Grocery players broadly had a disappointing quarter, with Spinneys eking out bottom-line growth while Lulu Retail and Talabat saw earnings squeezed by softer non-food demand and elevated investment spend
Lulu Retail’s net income fell 32.8% y-o-y to USD 47 mn as a March slowdown in lifestyle and electrical sales dragged revenue 2.9% lower to USD 2 bn, according to its earnings release. Higher-margin private labels rose nearly 1 percentage point to 30.2% of sales as shoppers shifted to value, and e-commerce sales jumped 61% y-o-y to USD 150 mn on a refreshed app and website.
Talabat’s net income fell 18% y-o-y to USD 87 mn as it spent some USD 25 mn to scale Talabat Mart and bolster Talabat Pro, according to its earnings release (pdf). Gross merchandising value rose 19% y-o-y to USD 2.7 bn (18% on a constant currency basis) and revenue climbed 23% to USD 1 bn, helped by strong Ramadan and Eid trading and a shift toward “eat-at-home” consumption. Non-GCC markets — led by Egypt, Jordan, and Iraq — grew GMV 52% to USD 563 mn, while GCC contributed USD 2.1 bn (+12%).

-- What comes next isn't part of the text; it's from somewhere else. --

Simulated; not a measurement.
{"formula": "YNiSb", "space_group": "F-43m", "property": "point defect", "of": {"defect": "N on Sb's site"}, "method": {"name": "r²SCAN supercell at one k-point, searched from several starting structures in PBEsol, corrected for its size, and set against HSE06's band edges", "program": "VASP 6.6.1, with our DFT code for the band edges and the permittivity, and pydefect 0.10.1 for the correction"}, "notes": ["N₂ is taken as no richer than at 1000 K and 1 bar, and all else is at 0 K.", "An electron that might trap itself beside it wasn't sought. Only the nearest neighbours are listed, so longer bonds may be left out."], "caution": "Some of these results are doubtful; see the notes after them.", "values": {"host_band_gap_eV": 0.44, "stable_charges": [0], "transition_levels": [], "formation_energy_with_fermi_level_at_valence_band_top_eV": {"0": 4.67}, "formation_energy_with_fermi_level_in_mid_gap_eV": 4.67, "growth_for_these_energies": {"favours_the_defect": "most", "chemical_potentials_from_elements_at_0_K_eV": {"N": -1.46, "Sb": -0.51}, "in_equilibrium_with": ["elemental Ni", "solid YN from the Materials Project"]}}, "structure": {"cell": {"a": 6.33}, "sites": [["Y", "4a", 0, 0, 0], ["Ni", "4c", 0.25, 0.25, 0.25], ["Sb", "4b", 0.5, 0.5, 0.5]], "relaxed_in": "r²SCAN", "starting_structure": "a measured one from the Crystallography Open Database"}, "ground_state": {"method": "r²SCAN", "program": "our DFT code", "energy_above_hull_meV_per_atom": 0, "magnetic_order": "none"}, "notes_on_the_results": {"notes": ["Charges from +2 to −2 were calculated, in a supercell of 48 atoms whose images lie 11.0 Å apart. There, at one mean-value k-point, away from Γ, VASP relaxed 17 defect structures with PBEsol, and then, with r²SCAN, the best at each charge that the defect held. A relaxation stops, often at its first step in the second functional, once it is predicted to gain under 4 meV more in the first or 8 meV in the second, and that gain is counted. One that runs out of steps may have up to 50 meV left. The size correction (after Kumagai and Oba) uses a static permittivity of 19.7.", "Aligned by the mean electrostatic potential, HSE06's valence-band top lies 0.12 eV below r²SCAN's, and its conduction-band bottom 0.06 eV below r²SCAN's, whose gap is 0.38 eV with the supercell's settings. These values leave out spin–orbit coupling, which narrows the ground state's gap by 0.04 eV. Unless it is said below, a deep level stays put while those edges move, so its depth changes by that edge's shift.", "The defect is neutral at every Fermi level, with no level in the gap.", "At a charge of 0, it has 1 Ni at 2.13 Å and 3 Y at 2.33 Å, where Sb had 4 Ni at 2.74 Å and 6 Y at 3.17 Å (of which 3 Y are now 3.72 to 3.81 Å away and 3 Ni are now 3.48 to 3.57 Å away), and lies 1.0 Å off the site.", "With the Fermi level at the valence-band top, the formation energy is 6.44 eV at a charge of +2 and 5.79 eV at +1. By these runs those charges are never stable, and in a larger cell the defect may not keep them.", "The remaining notes are on the crystal's structure and ground state.", "Without spin–orbit coupling, a narrow gap in r²SCAN of a compound of Sb, Te, Hg or Tl can be too wide as well as too narrow."], "on_the_method": {"known_error": "This sort of defect wasn't checked systematically, but donors' levels deeper than 0.1 eV were 0.4 eV from measured ones on average, and anion vacancies' 0.6 eV; formation energies were 0.5 eV off for Schottky and Frenkel pairs, nearly all in halides, and a like calculation of neutral oxygen vacancies was 0.8 eV off."}}, "run_times": {"this_property": ["Our DFT code, r²SCAN single point (3 atoms, 5×5×5 k-mesh): 6 s on 4 vCPUs (AMD EPYC).", "Our DFT code, HSE06 single point with band energies (3 atoms, 6×6×6 k-mesh, bands at 1 k-point): 15 s on 16 vCPUs (AMD EPYC).", "Our DFT code, r²SCAN single point with band energies (3 atoms, 7×7×7 k-mesh, bands at 4 k-points): 5 s on 4 vCPUs (AMD EPYC).", "Our DFT code, r²SCAN DFPT Γ-point phonons, permittivity and Born charges with their ground state (3 atoms, 7×7×7 k-mesh, further k-points of its own for the field's response): 22 s on 4 vCPUs (AMD EPYC).", "pydefect, finite-size charge corrections, 15 runs: 2 to 3 s each on 4 vCPUs (AMD EPYC), summing to 33 s.", "Its runs, timed or not, include those on the perfect crystal, and any on an element, but not those behind its hull of competing phases."]}}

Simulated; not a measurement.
{"material": "amorphous Si₅₂Al₂₈B₂₀ oxide", "nominal_atomic_percent": {"Al": 10.14, "B": 7.25, "O": 63.77, "Si": 18.84}, "how_its_cells_were_made": "The learned potential PET-MAD-S 1.6 cooled 6 melts of about 101 atoms (starting temperature 4200 to 4500 K) at 110 to 120 K/ps, with its pressure corrected to DFT's, to 45% of their starting temperature, and then to 300 K in a few ps. VASP, in r²SCAN+rVV10 without spin, then relaxed each glass's atoms and volume at 0 K. Springs kept the hot anions from pairing. So fast a quench leaves more disorder than a real glass has, and the composition may really crystallise or unmix.", "cell": "Number 2 of 6. One cell's values scatter about the glass's.", "atoms_in_the_cell": {"Al": 11, "B": 7, "O": 65, "Si": 19}, "structure": {"method": "A learned potential's quench, last relaxed in r²SCAN+rVV10 by our DFT code.", "cubic_cell_side_angstrom": 10.843, "positions_angstrom": {"Al": [[3.82, 8.77, 7.26], [9.46, 9.2, 2.11], [7.23, 1.49, 8.35], [0.69, 7.37, 2.89], [5.44, 3.56, 7.27], [7.98, 0.26, 0.31], [4.95, 9.56, 4.81], [3.66, 6.63, 1.44], [6.07, 3.18, 10.42], [5.29, 0.74, 10.81], [4.6, 6.39, 6.26]], "B": [[9.61, 4.91, 5.22], [2.95, 2.3, 4.29], [1.93, 6.56, 7.63], [5.39, 5.9, 10.36], [8.66, 5.03, 9.95], [1.31, 7.14, 0.27], [1.82, 5.06, 9.68]], "O": [[9.03, 3.77, 10.34], [2.26, 3.83, 10.05], [6.2, 4.01, 3.42], [2.46, 1.34, 9.15], [10.65, 4.13, 4.82], [9.89, 7.37, 1.96], [0.9, 7.28, 7.17], [8.84, 9.28, 3.79], [5.75, 2.55, 5.91], [1.01, 5.64, 3.03], [7.92, 10.54, 1.97], [1.28, 5.87, 10.64], [8.21, 5.2, 8.68], [0.38, 9.28, 2.52], [0.19, 3.25, 2.37], [9.59, 1.63, 0.8], [7.16, 0.74, 4.26], [6.13, 6.68, 9.46], [8.31, 4.5, 4.95], [6.05, 4.81, 0.04], [0.4, 10.45, 9.34], [0.86, 0.9, 7.11], [6.74, 1.73, 0.37], [6.55, 10.04, 10.56], [1.06, 10.53, 4.8], [9.78, 6.08, 5.89], [4.75, 7.92, 1.87], [8.39, 5.21, 2.45], [5.84, 5.39, 7.24], [4.86, 8.98, 8.6], [6.54, 3.09, 8.66], [0.58, 7.73, 4.6], [4.12, 6.24, 10.64], [2.0, 7.37, 1.46], [3.87, 1.87, 3.35], [7.57, 7.31, 7.33], [7.42, 7.59, 1.71], [1.8, 5.44, 8.37], [2.78, 10.0, 6.72], [4.35, 0.2, 1.28], [1.94, 0.51, 2.37], [3.25, 7.0, 7.36], [9.62, 8.64, 6.44], [6.29, 9.17, 3.6], [0.73, 8.19, 10.5], [4.37, 5.15, 5.11], [9.46, 9.75, 0.32], [4.46, 2.38, 10.4], [0.04, 2.22, 9.26], [2.2, 3.42, 4.05], [2.77, 1.57, 5.44], [9.5, 8.37, 8.97], [8.53, 1.15, 9.53], [4.02, 5.32, 2.49], [6.04, 6.56, 3.73], [5.73, 0.61, 8.85], [3.89, 3.39, 8.02], [5.53, 10.7, 5.96], [10.29, 0.79, 3.11], [4.76, 8.12, 5.84], [3.75, 10.08, 3.72], [7.74, 1.2, 6.77], [8.48, 2.71, 2.94], [7.49, 9.69, 8.07], [8.78, 6.07, 10.82]], "Si": [[6.1, 7.77, 2.66], [6.14, 9.85, 8.96], [5.09, 5.19, 3.66], [0.87, 4.17, 3.56], [7.81, 4.08, 3.47], [7.61, 10.25, 3.52], [9.87, 2.15, 2.36], [3.56, 0.42, 2.64], [10.66, 7.46, 5.94], [1.92, 0.31, 6.01], [3.26, 2.76, 9.34], [8.58, 8.54, 7.66], [6.51, 1.13, 5.73], [8.61, 6.48, 1.53], [0.77, 10.68, 3.24], [6.97, 6.13, 8.21], [9.57, 2.28, 10.14], [0.95, 0.98, 8.7], [10.45, 9.2, 9.98]]}}, "density": {"method": "The volume that VASP's r²SCAN+rVV10 gave after the learned potential's quench.", "known_error": "It was 4% from the measured density (root mean square) in 45 oxide glasses and dense films.", "g_per_cm3": 2.53}, "thermal_conductivity": {"method": "Calculated by the harmonic theory of Allen and Feldman, in r²SCAN+rVV10 without spin, by our plane-wave PAW DFT code. That relaxed the cell's atoms again at its volume, to 0.003 eV/Å, and found its force constants by perturbation theory, at 500 eV and Γ. They were interpolated to 4×4×4 wavevectors, with the long-ranged forces of the Born charges. A mode's diffusivity sums its couplings to the others by the heat flux, and we gave that sum's delta function a Gaussian's standard deviation of 1.6 meV, which is four spacings of the lower half of the modes. The modes have Bose–Einstein statistics, and the structure is frozen at every temperature. Anharmonicity, the long free paths of sound waves, any electrons' heat and a film's interfaces are left out.", "known_error": "It usually reads low, and it failed its check on films. For about 55 bulk oxide glasses at room temperature, it gave a median 0.8 of the measured value, and 0.65 to 1.1 for eight in ten. About a quarter of those were measured as diffusivities, which we multiplied by our own heat capacities. For 19 oxide and nitride films the median was 0.8 too, but that range was 0.5 to 1.6, and it predicted the changes between one laboratory's films no better than assuming none. In–Zn and In–Ga–Zn oxides read 0.45 to 0.75, and no oxide of Hf or Zr could be checked. Other temperatures are nearly unchecked, and the cold values can be much lower still, as Si₃N₄'s was at 100 K.", "at_300_k_w_per_m_k": 0.897, "along_x_y_and_z_at_300_k_w_per_m_k": [0.87, 0.926, 0.895], "by_temperature_w_per_m_k": {"100 K": 0.423, "150 K": 0.601, "200 K": 0.73, "250 K": 0.825, "300 K": 0.897, "400 K": 0.996, "500 K": 1.06, "600 K": 1.1}}, "dielectric_response": {"method": "Perturbation theory in r²SCAN+rVV10 by our DFT code, on a shifted 2×2×2 mesh, with the ions' part from the harmonic modes at Γ. One soft mode can dominate that part in a cell.", "known_error": "These weren't themselves checked against measurements. In 356 oxide cells both constants were a median 2% above those of a method in VASP, whose static constant erred by about 25% against measured oxides. That one was 1.6 to 1.8 times too high for five of nine films with much La or Zr, and only 0.4 to 0.6 of the four highest measured constants, those of Nb₂O₅, SrTa₂O₆, LaLuO₃ and a bismuth borate.", "electronic_dielectric_constant": 2.39, "static_dielectric_constant": 5.03, "mean_born_charges_e": {"Al": 2.73, "B": 2.31, "O": -1.65, "Si": 3.22}}, "run_times": ["r²SCAN+rVV10 relaxation, perturbation theory with a field and Allen–Feldman sums in our DFT code (102 atoms): 455 s on 16 vCPUs (AMD EPYC)."]}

Spinneys was the lone gainer, with net income up 1.9% y-o-y to AED 87 mn and revenue rising 11.9% to AED 1.01 bn, it said in an earnings release (pdf). Adjusted EBITDA edged 1.2% higher to AED 184 mn. Growth was driven by like-for-like sales, new store openings, higher online penetration, and stronger fresh and private label sales — transaction volumes rose 8.5% y-o-y to 10.8 mn and average basket size grew 3.4% to AED 92.9.
Capacity growth supported Flynas’ top line, but rising costs weighed on profitability. The low-cost carrier saw its net income fall 20.3% y-o-y to SAR 117.9 mn in 1Q 2026, according to its financials. The bottom-line dip was driven by higher fuel costs, alongside increased handling and navigation charges, elevated maintenance expenses from greater operating activity, and additional wet-lease costs. Revenue rose 9.7% y-o-y to SAR 2 bn during the same period, buoyed by capacity expansion and continued passenger demand across the airline’s network.